This week, congressional Republicans put Fairfax County Commonwealth’s Attorney Steve Descano on the hot seat in a mid-May 2026 House Judiciary subcommittee hearing to answer for sanctuary-style policies that many of us believe put ideology ahead of safety. The televised grilling made one thing plain: voters deserve to know whether career prosecutors place political signaling above protecting everyday Americans.
Rep. Jeff Van Drew of New Jersey cut through the Washington jargon and demanded a simple answer — are Americans safer when criminal illegal aliens are deported and off the streets? Descano balked, refusing the clear yes-or-no the public wanted, and the exchange laid bare a moral failure by leaders who won’t admit that removing violent criminals from our communities makes us safer.
We heard heartbreaking testimony from victims’ families, including Cheryl Minter, whose daughter Stephanie was allegedly murdered by a foreign national, a case that has been repeatedly raised as emblematic of the consequences of soft-on-crime local policies. The public has a right to be furious when prosecutors appear more concerned with political optics than justice for grieving families.
Meanwhile, the Department of Justice has opened a probe into whether Descano’s office discriminated or otherwise violated federal rules by treating immigration consequences as a factor in charging decisions, a development that should alarm anyone who believes the rule of law matters. If local policy choices trigger federal investigations, that is precisely the accountability we warned would become necessary when jurisdictions put sanctuary politics ahead of public safety.
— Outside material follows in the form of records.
formula; symmetry; case; theory; remark; result; experimental value
Ga4 N3 P1; No. 215; at the lattice parameters of Al4N3P; r2SCAN; -; lowest optical-branch frequency at the BZ center (negative for an imaginary mode) 156.1 cm^-1; -
cubic MoC; Fm-3m; -; PBE; -; mean atomic volume 10.4 Å^3/atom; -
C1 Mg1 Se1 Zr1; No. 156; -; PET-OMAD-S+D3(BJ) (machine-learned potential); -; mean atomic volume 20.7 Å^3/atom; -
Cl1 I1 Sb2 Te2; No. 156; -; PBE+D3(BJ); -; formation energy from the elements -0.44 eV/atom; -
BaBe3O4; P-62c; -; revPBE; -; "shear modulus (VRH average) 72.99 GPa; aggregate Young's modulus Y (VRH) 183.4 GPa; c11 253.5 GPa; c12 83.53 GPa; c13 53.17 GPa"; -
Al1 In2 N1 Sb2; No. 12; -; r2SCAN; -; electronic density of states near the Fermi level (within about 0.4 eV) 0.319 states/eV per atom; -
Ge1 Si1; No. 8; shear strain of +4.5% between the [010] and [001] directions; Tersoff (force field); -; "total energy per atom referenced to zero strain 6.709 meV per atom; shear stress τ 2.230 GPa"; -
scandium tin nitride (Sc3SnN); No. 221; -; PBEsol; without LO-TO splitting; top zone-centre optical mode 495 cm^-1; -
Cu; Fm-3m; -; WC; doubtful; bulk modulus K 176 GPa; bulk modulus = 142 GPa (fcc)
AuCu; P-6m2; -; EAM (force field); -; mean atomic volume 13.9 Å^3/atom; AuCu (P4/mmm): volume = 14.39 Å³/atom (diffraction)
tungsten molybdenum oxide (WMoO6); No. 38; P = 1.5 GPa; HSE06@PBE; -; theoretical minimum direct energy gap 3.031 eV; -
Sb2Te3 (antimony(III) telluride); No. 166; +2% (0001) biaxial strain; PBEsol+D3(BJ); -; mean atomic volume 31.2 Å^3/atom; unstrained Sb2Te3 (R-3m): volume = 31.97 Å³/atom (302 K, diffraction)
lithium carbide (LiC); No. 71; -2% (001) biaxial strain; MACE-MPA-0 (machine-learned potential); without LO-TO splitting; top zone-centre optical mode 1771 cm^-1; unstrained LiC (Immm): highest zone-centre phonon = 1872 cm⁻¹ (powder, Raman at room temperature)
potassium bismuth oxide (KBiO2); No. 166; P = 15 GPa; PET-MAD-S 1.6 (machine-learned potential); without LO-TO splitting; top zone-centre optical mode 474 cm^-1; -
ZrSe2; -; sheet, +6% uniaxial strain in its plane, at right angles to a shortest lattice vector; PBEsol; -; "total energy per atom referenced to zero strain 27.46 meV per atom; uniaxial stress (tension positive) 3.516 N/m"; -
MoPt5 intermetallic; No. 8; +1% (001) biaxial strain; MACE-MPA-0 (machine-learned potential); -; "total energy per atom referenced to zero strain 2.190 meV per atom; avg. in-plane stress (+ = tension) 2.138 GPa"; -
LaLiGa3 intermetallic; No. 119; -; PET-MAD-S 1.6 (machine-learned potential); -; "shear modulus (VRH average) 39.65 GPa; aggregate Young's modulus Y (VRH) 98.40 GPa; c11 118.7 GPa; c12 44.38 GPa; c13 39.58 GPa; c33 90.53 GPa"; -
tantalum niobium phosphide (TaNbP2); No. 187; -; r2SCAN; doubtful; avg. Fermi velocity vF 3.387 10⁵ m/s; -
cesium niobium oxide (Cs3NbO8); No. 121; -; PBEsol; -; mean atomic volume 18.7 Å^3/atom; -
Nb2 S3 Se1; -; 2D sheet; r2SCAN; -; theoretical band gap 0.00 eV; -
Ga1 In1 Se1 Te1; No. 69; [100] axis strained by +3.6%, remaining dimensions unchanged; PBE; -; "average nearest-neighbor distance 2.775 angstrom; minimum distance from Ga to its nearest neighbors 2.480 angstrom; first-shell Ga bond distance (max.) 2.701 angstrom"; -
InGa3Sb4; P-4m2; -; PET-OMat-S+D3(BJ) (machine-learned potential); without LO-TO splitting; top zone-centre optical mode 218 cm^-1; -
zinc-blende aluminum arsenide; -; -; PBE; -; "mean clamped-ion dielectric constant 9.540; directionally averaged long-wavelength refractive index 3.089; extraordinary minus ordinary refractive index 0.000"; electronic permittivity = 8.16 (zincblende), refractive index = 3.1 (at 676.6 nm)
orthorhombic perovskite BTO; -; -; GW (G₀W₀@PBE); -; theoretical minimum direct energy gap 4.512 eV; BaTiO3 (tetragonal, P4mm): smallest direct gap = 3.13 eV (single crystal, 298 K, from k^2 extrapolation, optical absorption edge)
sodium mercury phosphide (NaHgP); No. 186; at the lattice parameters of NaSnP; PBEsol; -; "average nearest-neighbor distance 2.642 angstrom; mean distance d_avg of the 3 nearest atoms from the Hg site 2.439 angstrom"; -
CoAgAl2 intermetallic; No. 123; -; MACE-MPA-0 (machine-learned potential); -; formation energy from the elements -0.33 eV/atom; -
Mg2CdHg2Te5; I-4m2; -3% biaxial strain in the (110) plane; PBE; -; conduction-band effective mass 0.07 m_e; -
Fe3Co4Pt5 intermetallic; No. 47; -; r2SCAN; doubtful: it includes the strain energy of another functional's geometry; formation energy from the elements -0.25 eV/atom; -
PtHgIn intermetallic; No. 156; -3.6% biaxial strain in (0001), no Poisson relaxation; WC; -; electronic density of states near the Fermi level (within about 0.2 eV) 0.385 states/eV per atom; -
V2FeAu intermetallic; No. 123; P = 16 GPa; PBEsol; doubtful; magnetic moment 0.14 μ_B/atom; -
Hg5 Se2 Te3; No. 160; -; PBE; -; mean atomic volume 34.5 Å^3/atom; -
sodium iron nitride (NaFeN); No. 186; -1% (10-10) biaxial strain; PBEsol; -; "total energy per atom referenced to zero strain 1.466 meV per atom; avg. in-plane stress (+ = tension) -1.829 GPa"; -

Descano’s own campaign language promised to “take immigration consequences into account” when making charging and plea decisions, yet under pressure he tried to recast those promises as mere campaign rhetoric rather than real-world practice. Voters are entitled to plain talk: if you run on a platform that gives preferential treatment to criminal aliens, don’t be surprised when Congress and the public push back and demand consequences.
Republicans on the committee are rightly moving from outrage to action — subpoena power, legislation to cut federal funds to sanctuary jurisdictions, and renewed demands that local leaders be held to account. Hardworking Americans want safe streets and equal justice under the law, not lectures from prosecutors who duck responsibility while communities pay the price; it’s time for elected officials at every level to stand with victims and restore basic public safety.